DragGAN: Interactive Point-Based Image Manipulation with Generative AI

Introduction

DragGAN presents a groundbreaking approach to interactive image manipulation, as featured in the SIGGRAPH 2023 conference proceedings. This repository provides the official implementation for "Drag Your GAN: Interactive Point-based Manipulation on the Generative Image Manifold," allowing users to precisely control the pose, shape, expression, and layout of objects within AI-generated images.
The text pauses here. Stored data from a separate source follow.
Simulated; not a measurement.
{"formula": "C17H13BrO2Se", "space_group": "P-1", "property": "band gap", "method": {"name": "HSE06, without phonons or spin–orbit coupling, but for the values that name the coupling", "program": "dft", "known_error": ""}, "notes": ["Coordinates of k are in the reciprocal axes of the conventional cell."], "structure": {"cell": {"a": 4.88, "b": 11.208, "c": 13.772, "alpha": 108.5, "beta": 98.25, "gamma": 93.18}, "sites": [["C", "2i", -0.0017, 0.215, 0.482], ["C", "2i", 0.005, 0.8034, 0.7986], ["C", "2i", 0.042, 0.1782, 0.2997], ["C", "2i", 0.0655, 0.759, 0.609], ["C", "2i", 0.0681, 0.4507, 0.1935], ["C", "2i", 0.1166, 0.1285, 0.1202], ["C", "2i", 0.1665, 0.4703, 0.1099], ["C", "2i", 0.1732, 0.1216, 0.4882], ["C", "2i", 0.1819, 0.5254, 0.2947], ["C", "2i", 0.1992, 0.2365, 0.8333], ["C", "2i", 0.2253, 0.084, 0.3092], ["C", "2i", 0.2832, 0.0572, 0.4031], ["C", "2i", 0.2959, 0.0378, 0.131], ["C", "2i", 0.3489, 0.017, 0.2242], ["C", "2i", 0.3771, 0.5671, 0.1257], ["C", "2i", 0.3939, 0.6207, 0.3112], ["C", "2i", 0.4887, 0.6438, 0.2269], ["H", "2i", 0.0864, 0.7338, 0.4502], ["H", "2i", 0.054, 0.1513, 0.7987], ["H", "2i", 0.0698, 0.1461, 0.0468], ["H", "2i", 0.0744, 0.4099, 0.0321], ["H", "2i", 0.0859, 0.3159, 0.8687], ["H", "2i", 0.1083, 0.5101, 0.3609], ["H", "2i", 0.2159, 0.1027, 0.5609], ["H", "2i", 0.3607, 0.2241, 0.8921], ["H", "2i", 0.3861, 0.9831, 0.0656], ["H", "2i", 0.4167, 0.9836, 0.4053], ["H", "2i", 0.4418, 0.5859, 0.0596], ["H", "2i", 0.4882, 0.6789, 0.3894], ["H", "2i", 0.4846, 0.9472, 0.2349], ["O", "2i", 0.2765, 0.739, 0.9684], ["O", "2i", 0.3145, 0.2568, 0.7491], ["Se", "2i", 0.2437, 0.6822, 0.8399], ["Br", "2i", 0.3132, 0.6321, 0.6043]], "relaxed_in": "r²SCAN+rVV10", "starting_structure": "a measured one from the Crystallography Open Database"}, "values": {"band_gap_eV": 3.36, "gap_type": "indirect", "valence_top_at": "zone-boundary point k = (0.5, 0, 0)", "conduction_bottom_at": "zone-boundary point k = (0, 0.5, −0.5)", "least_direct_gap_eV": 3.68, "least_direct_gap_at": "zone-boundary point k = (0, 0.5, −0.5)", "band_gap_with_spin_orbit_eV": 3.36}, "ground_state": {"method": "r²SCAN+rVV10", "program": "dft", "energy_above_hull_meV_per_atom": 270, "band_gap_eV": 2.67, "magnetic_order": "none"}, "notes_on_the_results": {"notes": ["Spin–orbit coupling doesn't change the gap in r²SCAN on this structure, and so is taken not to change HSE06's."]}, "run_times": {"this_property": ["HSE06 single point with band energies (68 atoms, 16 k-points, bands at 5 k-points): 76 s on 32 vCPUs (Intel Xeon).", "r²SCAN single point, 2 runs (68 atoms): 8 s (16 k-points) and 20 s (72 k-points) on 16 vCPUs (AMD EPYC).", "r²SCAN single point with band energies, 3 runs (68 atoms, 16 k-points): from 10 s (bands at 15 k-points) to 32 s (bands at 96 k-points) on 16 vCPUs (AMD EPYC), summing to 66 s.", "r²SCAN+SOC single point with band energies (68 atoms, 16 k-points, with a search for the band edges over many further k-points): 28 s on 16 vCPUs (AMD EPYC).", "Together these used 73 vCPU-minutes.", "Of these, the runs added for a study of the band edges with spin–orbit coupling (methods run: r²SCAN, r²SCAN+SOC) used 33 vCPU-minutes.", "A calculation may also rest on runs that weren't added for it."]}}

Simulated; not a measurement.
{"formula": "C12H16FeN6O2S2", "space_group": "P-1", "property": "band gap", "method": {"name": "HSE06, without phonons or spin–orbit coupling, but for the values that name the coupling", "program": "dft", "known_error": ""}, "notes": ["If this gap lies between the filled and the empty d levels of Fe, HSE06 may overstate it, since in pyrite it sets such levels over 1 eV farther apart than GW does (Zhang and Jiang, 2021, Front. Chem. 9, 747972).", "Coordinates of k are in the reciprocal axes of the conventional cell."], "caution": "The crystal's structure or ground state is in some doubt; see the notes after the results.", "values": {"band_gap_eV": 2.45, "gap_type": "indirect, but nearly direct", "valence_top_at": "zone-boundary point k = (0, 0, 0.5)", "conduction_bottom_at": "zone-boundary point k = (0.5, −0.5, 0)", "least_direct_gap_eV": 2.47, "least_direct_gap_at": "zone-boundary point k = (0.5, −0.5, 0)", "band_gap_with_spin_orbit_eV": 2.44}, "structure": {"cell": {"a": 6.74, "b": 7.611, "c": 9.047, "alpha": 108.07, "beta": 113.39, "gamma": 98.07}, "sites": [["Fe", "1a", 0, 0, 0], ["C", "2i", 0.0987, 0.294, 0.8804], ["C", "2i", 0.1258, 0.8177, 0.7097], ["C", "2i", 0.1893, 0.4789, 0.8988], ["C", "2i", 0.303, 0.3918, 0.1784], ["C", "2i", 0.4007, 0.5755, 0.1957], ["C", "2i", 0.4272, 0.2712, 0.6299], ["O", "2i", 0.2873, 0.9782, 0.1655], ["N", "2i", 0.0584, 0.8771, 0.8107], ["N", "2i", 0.1504, 0.2512, 0.0222], ["N", "2i", 0.3374, 0.6201, 0.0548], ["H", "2i", -0.0206, 0.1804, 0.7535], ["H", "2i", 0.1396, 0.5134, 0.7841], ["H", "2i", 0.2977, 0.1843, 0.6436], ["H", "2i", 0.3247, 0.8611, 0.1113], ["H", "2i", 0.3442, 0.358, 0.2927], ["H", "2i", 0.3452, 0.3348, 0.5382], ["H", "2i", 0.4307, 0.0844, 0.2343], ["H", "2i", 0.5059, 0.1722, 0.5736], ["S", "2i", 0.218, 0.7336, 0.5691]], "relaxed_in": "r²SCAN+rVV10", "starting_structure": "a measured one from the Crystallography Open Database"}, "ground_state": {"method": "r²SCAN+rVV10", "program": "dft", "energy_above_hull_meV_per_atom": 209, "band_gap_eV": 1.17, "magnetic_order": "none", "kind_of_order_is_decided_in_this_method": false}, "notes_on_the_results": {"notes": ["The gap with spin–orbit coupling is HSE06's, less the 0.01 eV that the coupling takes from the gap in r²SCAN on this structure.", "The remaining notes are on the crystal's structure and ground state.", "Its volume ends 12% smaller and its cell's b ends 6% shorter than in the measured structure from which it began. The calculation leaves out thermal and zero-point expansion.", "An atom of Fe has a shortest bond of 1.90 Å, against 2.11 in the starting structure. So it may have ended in a lower spin state than the real crystal's, and then the structure, moments and gap aren't the real one's.", "With one of its ions in another spin state, the crystal lies about as low, and the real one may be in that state."]}, "run_times": {"this_property": ["HSE06 single point with band energies (39 atoms, 45 k-points, bands at 7 k-points): 28 s on 32 vCPUs (AMD EPYC).", "r²SCAN single point, 2 runs (39 atoms): 6 s (36 k-points) and 19 s (112 k-points) on 16 vCPUs (AMD EPYC).", "r²SCAN single point with band energies, 2 runs (39 atoms, 36 k-points): 8 s (bands at 61 k-points) and 13 s (bands at 125 k-points) on 16 vCPUs (AMD EPYC).", "r²SCAN+SOC single point with band energies (39 atoms, 36 k-points, with a search for the band edges over many further k-points): 24 s on 16 vCPUs (AMD EPYC).", "Together these used 34 vCPU-minutes.", "Of these, the runs added for a study of the band edges with spin–orbit coupling (methods run: r²SCAN, r²SCAN+SOC) used 19 vCPU-minutes.", "A calculation may also rest on runs that weren't added for it."]}}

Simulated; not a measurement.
{"series": "[CH3][N]1[Si]2[N]([CH3])[C]12[CH3]*, on the clean faces of conductors", "what_changes": "the face", "about": "These values are gathered from the members' own records, and the series may have further members that aren't given here. A pair of members is compared in the methods that have both. The methods disagree on it if two put it in opposite orders, each by more than any stated margin, and it's otherwise too close to tell if one is within that margin. Signs are counted likewise. A percentage is null where the mean size is within the margin. Agreement between methods doesn't show that they're right.", "quantities": [{"quantity": "the energy of 4 CH4(g) + 2 NH3(g) + SiH4(g) → [CH3][N]1[Si]2[N]([CH3])[C]12[CH3]* + 8.5 H2(g), in eV", "methods_and_checks": ["Plane-wave PAW DFT. rev-vdW-DF2 made the structures and vibrations, from starts that learned potentials proposed, and r²SCAN+rVV10, optB88-vdW and RPBE are single points on those structures. optB88-vdW is close kin to rev-vdW-DF2, so their agreement shows little, and RPBE has no dispersion, so it binds large fragments too weakly. A star marks what is adsorbed. Each fragment is alone in its cell on a clean face, where a film that grows is crowded and rough. Energies are electronic, with no zero-point energy unless they say so. Against 9 binding energies of H, O and small molecules on Ru, Rh and Ir, derived from measurements, the mean absolute error was 0.33 eV (29% of the mean size) in rev-vdW-DF2, 0.49 (43%) in r²SCAN+rVV10, 0.33 (29%) in optB88-vdW and 0.29 (25%) in RPBE. In rev-vdW-DF2, all of them were too strong. RPBE's error is mostly that of NH₃ and two alkanes, which it binds too weakly or not at all. In rev-vdW-DF2, 7 differences between them of over 0.2 eV (0.61 on average) were 25% off, and 100% had the right sign. So rev-vdW-DF2 missed our pass mark (0.2 eV and 25%, with differences under 50% off and 85% right in sign). Trends between faces are barely tested. No measured case had a halogen, a precursor or a large ligand, or was on Mo or a compound."], "members": [{"member": "Co(0001)", "rev-vdW-DF2": 2.26, "r²SCAN+rVV10": 2.92, "optB88-vdW": 2.24, "RPBE": 4.15}, {"member": "Ir(111)", "rev-vdW-DF2": 1.07, "r²SCAN+rVV10": 1.34, "optB88-vdW": 1.08, "RPBE": 3.02}, {"member": "Ru(10-11)", "rev-vdW-DF2": 0.99, "r²SCAN+rVV10": 1.31, "optB88-vdW": 1.14, "RPBE": 3.9}], "agreement": {"margin": 0.05, "all methods but RPBE": {"on_each_member's_sign": {"agree": 3, "disagree": 0}, "on_each_pair's_order": {"agree": 2, "disagree": 1}}, "all methods": {"on_each_member's_sign": {"agree": 3, "disagree": 0}, "on_each_pair's_order": {"agree": 2, "disagree": 1}}, "r²SCAN+rVV10 against rev-vdW-DF2": {"on_each_member's_sign": {"agree": 3, "disagree": 0}, "on_each_pair's_order": {"agree": 2, "disagree": 0, "too_close_to_tell": 1}, "mean_difference": 0.417, "mean_absolute_difference_as_percent_of_the_mean_size": 28.9, "mean_absolute_difference_in_changes_between_members_as_percent_of_their_mean_size": 30.7}, "optB88-vdW against rev-vdW-DF2": {"on_each_member's_sign": {"agree": 3, "disagree": 0}, "on_each_pair's_order": {"agree": 2, "disagree": 1}, "mean_difference": 0.0467, "mean_absolute_difference_as_percent_of_the_mean_size": 4.2, "mean_absolute_difference_in_changes_between_members_as_percent_of_their_mean_size": 13.4}, "RPBE against rev-vdW-DF2": {"on_each_member's_sign": {"agree": 3, "disagree": 0}, "on_each_pair's_order": {"agree": 2, "disagree": 1}, "mean_difference": 2.25, "mean_absolute_difference_as_percent_of_the_mean_size": 156.3, "mean_absolute_difference_in_changes_between_members_as_percent_of_their_mean_size": 80.3}}}]}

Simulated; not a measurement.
{"formula": "Li2Mg2(SO4)3", "space_group": "Pbcn", "property": "effective masses", "method": {"name": "r²SCAN without spin–orbit coupling or phonons, as the bare bands' conductivity masses, averaged over each edge's carriers at 300 K", "program": "The DFT code and BoltzTraP2 26.3.1", "known_error": "We have no test on bands as narrow as its holes', whose masses depend strongly on the functional, and whose real carriers often hop as small polarons, while in our tests the electrons' masses of 12 semiconductors were 8% off HSE06's."}, "notes": ["A carrier's mass is the harmonic mean over directions.", "The distance to the next band is the least at one k-point, among the states within 0.1 eV of the edge.", "The remaining notes are on the crystal's structure and ground state.", "The gap in r²SCAN is typically 20 to 30% too narrow, by our tests."], "values": {"electron_mass_mₑ": 0.58, "electron_masses_by_direction_mₑ": {"along c": 0.55, "along a": 0.6, "along b": 0.6}, "electron_density_of_states_mass_mₑ": 0.58, "effective_density_of_conduction_states_at_300_K_per_cm3": 1.1e+19, "conduction_bottom_at": "Γ", "distance_to_the_next_conduction_band_eV": 0.76, "hole_mass_mₑ": 4.1, "hole_masses_by_direction_mₑ": {"along b": 2.7, "along a": 3.5, "along c": 12}, "hole_density_of_states_mass_mₑ": 4.2, "effective_density_of_valence_states_at_300_K_per_cm3": 2.2e+20, "valence_top_at": "Γ", "distance_to_the_next_valence_band_eV": 0.0}, "structure": {"cell": {"a": 12.143, "b": 8.56, "c": 8.707}, "sites": [["Li", "8d", 0.1808, 0.2146, 0.2233], ["Mg", "8d", 0.1106, 0.2542, 0.5417], ["S", "4c", 0, 0.4528, 0.25], ["S", "8d", 0.1484, 0.1049, 0.8953], ["O", "8d", 0.0353, 0.1483, 0.9305], ["O", "8d", 0.0629, 0.4535, 0.6412], ["O", "8d", 0.0786, 0.3491, 0.332], ["O", "8d", 0.16, 0.0672, 0.3925], ["O", "8d", 0.1819, 0.1671, 0.7432], ["O", "8d", 0.2226, 0.1697, 0.015]], "relaxed_in": "r²SCAN", "starting_structure": "a measured one from the Crystallography Open Database"}, "ground_state": {"method": "r²SCAN", "program": "dft", "energy_above_hull_meV_per_atom": 0, "magnetic_order": "none"}, "run_times": {"this_property": ["r²SCAN single point with band energies, 6 runs (76 atoms, 18 k-points): from 25 s (bands at 20 k-points) to 2.7 min (bands at 320 k-points) on 16 vCPUs (AMD EPYC), summing to 9.4 min.", "BoltzTraP2, band interpolation and Boltzmann transport (76 atoms, 15 bands, 322 irreducible k-points): 12 s on 4 vCPUs (AMD EPYC).", "Together these used 2.5 vCPU-hours."]}}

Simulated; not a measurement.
{"formula": "C6H18Cl2N6Pt", "space_group": "P2_1/c", "property": "band gap", "method": {"name": "HSE06, without phonons or spin–orbit coupling, but for the values that name the coupling", "program": "dft", "known_error": "In our tests on crystals of molecules or rare-gas atoms, HSE06's gap was 2 to 4.6 eV narrower than our G₀W₀'s and 3.8 narrower than one measured band gap, though 0.3 above one edge of absorption."}, "notes": ["If this gap lies between the filled and the empty d levels of Pt, excitations within that shell can absorb light far below it.", "The change that spin–orbit coupling makes to the gap is from HSE06 made self-consistent with it.", "Coordinates of k are in the reciprocal axes of the conventional cell."], "values": {"band_gap_eV": 4.28, "gap_type": "indirect", "valence_top_at": "zone-boundary point k = (0.5, 0, 0)", "conduction_bottom_at": "Γ", "least_direct_gap_eV": 4.33, "least_direct_gap_at": "Γ", "band_gap_with_spin_orbit_eV": 4.25, "least_direct_gap_with_spin_orbit_eV": 4.29}, "structure": {"cell": {"a": 8.263, "b": 5.868, "c": 12.956, "beta": 105.84}, "sites": [["Pt", "2a", 0, 0, 0], ["C", "4e", 0.1918, 0.1512, 0.2201], ["C", "4e", 0.3347, 0.2357, 0.4065], ["C", "4e", 0.3989, 0.0427, 0.7579], ["N", "4e", 0.1172, 0.5246, 0.7575], ["N", "4e", 0.15, 0.1944, 0.1165], ["N", "4e", 0.3042, 0.2214, 0.7925], ["H", "4e", 0.0459, 0.6279, 0.7006], ["H", "4e", 0.1653, 0.5919, 0.8316], ["H", "4e", 0.1817, 0.1484, 0.596], ["H", "4e", 0.2162, 0.2137, 0.4272], ["H", "4e", 0.3271, 0.6156, 0.2391], ["H", "4e", 0.3975, 0.1171, 0.9505], ["H", "4e", 0.4132, 0.0846, 0.4319], ["H", "4e", 0.4346, 0.0957, 0.6863], ["H", "4e", 0.5135, 0.0128, 0.822], ["Cl", "4e", 0.2154, 0.7432, 0.0126]], "relaxed_in": "r²SCAN+rVV10", "starting_structure": "a measured one from the Crystallography Open Database"}, "ground_state": {"method": "r²SCAN+rVV10", "program": "dft", "energy_above_hull_meV_per_atom": 145, "band_gap_eV": 3.04, "band_gap_with_spin_orbit_eV": 3.0, "magnetic_order": "none"}, "run_times": {"this_property": ["HSE06 single point with band energies, 2 runs (66 atoms): 26 s (9 k-points, bands at 1 k-point) and 36 s (12 k-points, bands at 7 k-points) on 16 vCPUs (Intel Xeon).", "HSE06+SOC single point with band energies (66 atoms, 9 k-points, bands at 1 k-point): 68 s on 32 vCPUs (Intel Xeon).", "Together these used 53 vCPU-minutes."]}}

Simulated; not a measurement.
{"formula": "AgAuAl", "space_group": "I4mm", "property": "Bader charges", "method": {"name": "r²SCAN, with Bader's analysis of the density", "program": "our DFT code", "known_error": "In our tests on over 100 crystals, our DFT code's and VASP's mean charges of an element differed by 0.01 e in the median, and by about 0.3 e at most, in perchlorates, where our DFT code's match a calculation with all the electrons."}, "notes": ["A Bader charge is not an oxidation state: in a salt it's usually smaller, and in an alloy it also counts how the atoms share the space.", "Our own script averages the atoms' charges, and gives any maximum of the density on a bond between two like atoms of a non-metal or metalloid to those atoms.", "Electrons between the atoms, as in an electride, count as an atom's unless the density has a maximum there.", "The values leave out spin–orbit coupling."], "structure": {"cell": {"a": 3.315, "c": 8.955}, "sites": [["Ag", "2a", 0, 0, 0], ["Au", "2a", 0, 0, 0.3137], ["Al", "2a", 0, 0, 0.6676]], "relaxed_in": "r²SCAN", "starting_structure": "a calculated one from the Alexandria database"}, "values": {"mean_charges_e": {"Ag": -0.37, "Au": -1.29, "Al": 1.66}, "mean_basin_volumes_Å3": {"Ag": 18.2, "Au": 22.9, "Al": 8.1}}, "ground_state": {"method": "r²SCAN", "program": "our DFT code", "energy_above_hull_meV_per_atom": 78, "magnetic_order": "none"}, "run_times": {"this_property": ["Our DFT code, r²SCAN single point with Bader charges (3 atoms, 4,000 k-points): 20 s on 4 vCPUs (Intel Xeon)."]}}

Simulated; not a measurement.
{"formula": "CsPbBr3", "space_group": "Pnma", "property": "the elastic constants, and the bulk, shear and Young's moduli", "method": {"name": "small strains, starting from the crystal as relaxed in optB86b-vdW", "program": "VASP 6.6.1", "run_in": "optB86b-vdW", "as_run": ["VASP strained the relaxed crystal, in optB86b-vdW."], "by_quantity": ["bulk modulus: optB86b-vdW, Hill's mean"], "in_general": "The cell is strained slightly along each independent direction, its atoms are relaxed, and the elastic constants are read from the stresses, in the ground state's own method and magnetic order. The moduli are Hill's means for a dense polycrystal at 0 K. They say how a perfect crystal gives at first, and nothing of when it yields or breaks. Our DFT code, VASP or ABINIT gives the forces and stresses, and our own scripts fit the constants to them. Outside our DFT code they also relax the atoms, and they correct VASP's stress for its cutoff."}, "notes": ["VASP strained the relaxed crystal, in optB86b-vdW."], "caution": "Some of these results are doubtful; see the notes after them.", "values": {"bulk_modulus_in_GPa": 18, "shear_modulus_in_GPa": 7, "Young's_modulus_in_GPa": 18}, "structure": {"cell": {"a": 8.501, "b": 11.776, "c": 7.847}, "sites": [["Cs", "4c", 0.0781, 0.25, 0.4707], ["Pb", "4a", 0, 0, 0], ["Br", "4c", 0.4953, 0.25, 0.573], ["Br", "8d", 0.1932, 0.5378, 0.6839]], "relaxed_in": "optB86b-vdW", "starting_structure": "a measured one from the Crystallography Open Database"}, "notes_on_the_results": {"notes": ["Elastic constants in GPa (atoms relaxed under strains of about 1%, x along a and y in the plane of a and b): C₁₁ = 31.1, C₁₂ = 13.3, C₁₃ = 17.6, C₂₂ = 38.6, C₂₃ = 13.2, C₃₃ = 16.7, C₄₄ = 5.9, C₅₅ = 12.1, C₆₆ = 7.4.", "A polycrystal, by Hill's mean: bulk modulus 17.8 GPa, shear modulus 6.7 GPa, Young's modulus 17.8 GPa, Poisson's ratio 0.33. The crystal is so anisotropic that the mean is only a rough guide, since Reuss's and Voigt's bounds put the shear modulus between 5.4 and 7.9 GPa."]}, "run_times": {"this_calculation": ["The learned potential PET-OMat, finite-difference Hessian to precondition DFT's relaxation, 7 runs (20 atoms): 9 to 12 s each on 4 vCPUs (AMD EPYC), summing to 72 s.", "VASP, optB86b-vdW relaxation in a fixed cell for the elastic constants, 7 runs (20 atoms, 24 k-points): from 3.8 min (2 steps) to 6.9 min (3 steps) on 32 vCPUs, summing to 38 min.", "Together these used 21 vCPU-hours."]}}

By simply "dragging" points on an image, users can achieve complex and realistic transformations, making it a powerful tool for artists, researchers, and developers working with generative models.

Installation

To get started with DragGAN, follow these installation instructions based on your system configuration.

For CUDA-enabled GPUs:

conda env create -f environment.yml
conda activate stylegan3
pip install -r requirements.txt

For MacOS with Apple Silicon (M1/M2) or CPU-only:

cat environment.yml | \
  grep -v -E 'nvidia|cuda' > environment-no-nvidia.yml && \
    conda env create -f environment-no-nvidia.yml
conda activate stylegan3

# On MacOS
export PYTORCH_ENABLE_MPS_FALLBACK=1

Running with Docker (for Gradio visualizer):

First, clone the repository and download pre-trained models:

python scripts/download_model.py

Then, build and run the Docker container:

docker build . -t draggan:latest
docker run -p 7860:7860 -v "$PWD":/workspace/src -it draggan:latest bash
# For GPU acceleration:
# docker run --gpus all -p 7860:7860 -v "$PWD":/workspace/src -it draggan:latest bash

cd src && python visualizer_drag_gradio.py --listen

Examples

DragGAN offers several ways to interact with its powerful image manipulation capabilities. After installation and downloading pre-trained StyleGAN2 weights (using python scripts/download_model.py), you can run the graphical user interface (GUI) or a Gradio web demo.

Running the GUI:

sh scripts/gui.sh
# For Windows:
# .\scripts\gui.bat

The GUI allows for direct editing of GAN-generated images. For real image editing, GAN inversion tools like PTI are required first.

Running the Gradio Demo:

python visualizer_drag_gradio.py

This provides a web-based interface accessible from any browser, making it easy to experiment with the dragging functionality. Pre-trained models for StyleGAN-Human and Landscapes HQ (LHQ) are also available for download to expand your creative possibilities.

Why Use DragGAN?

DragGAN stands out for its intuitive and precise control over generative adversarial networks (GANs). Instead of complex parameter adjustments, users can achieve desired image transformations by simply dragging points, mimicking how one might edit an image in a traditional editor. This interactive approach democratizes access to advanced AI image generation and manipulation, enabling rapid prototyping, artistic creation, and detailed research into the latent space of GANs. Its robust implementation, backed by SIGGRAPH 2023, ensures high-quality results and a strong foundation for further development in the field of AI-driven content creation.